Cutie Honey is fun. It's the sort of fun that I haven't had with a film in many years, not since I was child. Go Nagai created the Cutie Honey story back in the seventies, and watching this bright, day-glo, lurid explosion of all things kitsch put me right back in that decade, but with added CGI. That's a good thing if you are wondering. It's a superhero antidote to all those dark and depressing comic book flicks we have been having of late. With movies like The Dark Knight layering seriousness and oppressive imagery over their interpretations, it seems to go against the grain to hark back to the sixties Batman of Adam West, but Cutie Honey does just that, with its tongue placed firmly in cheek, a refusal to take anything at all seriously, and both heroes and villains applying cartoon physics with impunity. It's like a breath of country fresh air, after living for ten years in a smog filled metropolis.
It helps when as your heroine, you have the delectable Honey Kisaragi, played by Japan's top swimsuit model, Eriko Sato. It's nice to have something pleasant to look at on the screen, and it doesn't hurt that Cutie Honey likes to lounge in her underwear when she's relaxing. She also has a penchant for disguise, which results in many appealing costume changes. The role may not be too demanding in terms of acting, but it does call on a degree of physicality, and Sato manages to carry that off with aplomb. There's also a nice interplay with the abrasive police detective Natsuko, and it's fun to watch their friendship develop over the run time.

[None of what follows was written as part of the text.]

DFT results

| Crystal | System | Method | Remark | O K-edge absorption intensity at the top of peak 1 of 4 (as a cross section) [Mb] | O K-edge XAS peak cross-section (peak 2 of 4) [Mb] | O K-edge XANES intensity at the top of peak 3 of 4 (as a cross section) [Mb] | Oxygen K-edge X-ray absorption cross section at peak 4 of 4 [Mb] |
|---|---|---|---|---|---|---|---|
| amorphous InGaZnO$_4$ (a-InGaZnO$_4$) | O atom (neighbours Ga at 1.84 Å (which has 4 O), Zn at 1.91 Å (4 O), Zn at 2.24 Å (4 O), In at 2.27 Å (5 O)), melt-quench model no. 2, without defects, 1 eV smearing, energy calibration from the experimental ZnO peak position | r²SCAN with a full core hole | not checked against measurements; a learned potential made the glass | 1.10 | 1.02 | 0.78 | 0.37 |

The villains are truly special as well, just as Technicolor and vivid as the heroes if not more so. Gold Claw, Black Claw, Cobalt Claw and Scarlet Claw all come dressed in elaborate costumes that reflect their names, and have bizarre abilities that light up the screen. The one disappointment is their leader, Sister Jill, whose costume is so restrictive and static, that it doesn't leave a lot of room for a performance. Like all such comic book villains though, there is a degree of androgyny to them, and they follow the stupid rules of comic book villainy, attacking Cutie Honey one by one instead of working together, each being equally sycophantic to their leader, and the leader disposing of a minion when offended, thereby cutting his offensive strength.
Cutie Honey is tremendous fun, but it isn't perfect. What makes it wobble is that the third leg of the hero triumvirate is shaky. The ace reporter, Seiji Hayami is supposed to be cool, suave, sophisticated and practically omniscient. He's a walking deus ex machina to keep the plot ticking over. Unfortunately the performance just didn't click for me. In a film like this, the cool, suave and sophisticated has to be overcooked, just beyond serious. He didn't seem to pull it off, and instead just came across as annoying. I also felt that the film lost its way in the middle, drifted from the central plot, and didn't add too much to the character development either. The biggest problem was the ending though, which for some reason pulled back from the cheese and the seventies overtones, to unexpectedly get a little philosophical about the nature of good and evil, of love and hate. A film like this needs to go out on a bang. This was more of a whimper.
It doesn't alter the fact that I enjoyed much of this film, loved the look and feel of it, and probably laughed more than I should have. Cutie Honey is definitely a film to file under guilty pleasures. If you are a fan of the original anime, or anime in general, then this is a must see. It's also a film to look up if you look back fondly on the old Batman serial, and those bizarre sixties adventure series like The Man From U.N.C.L.E. It's a definite rental opportunity, and well worth considering a purchase.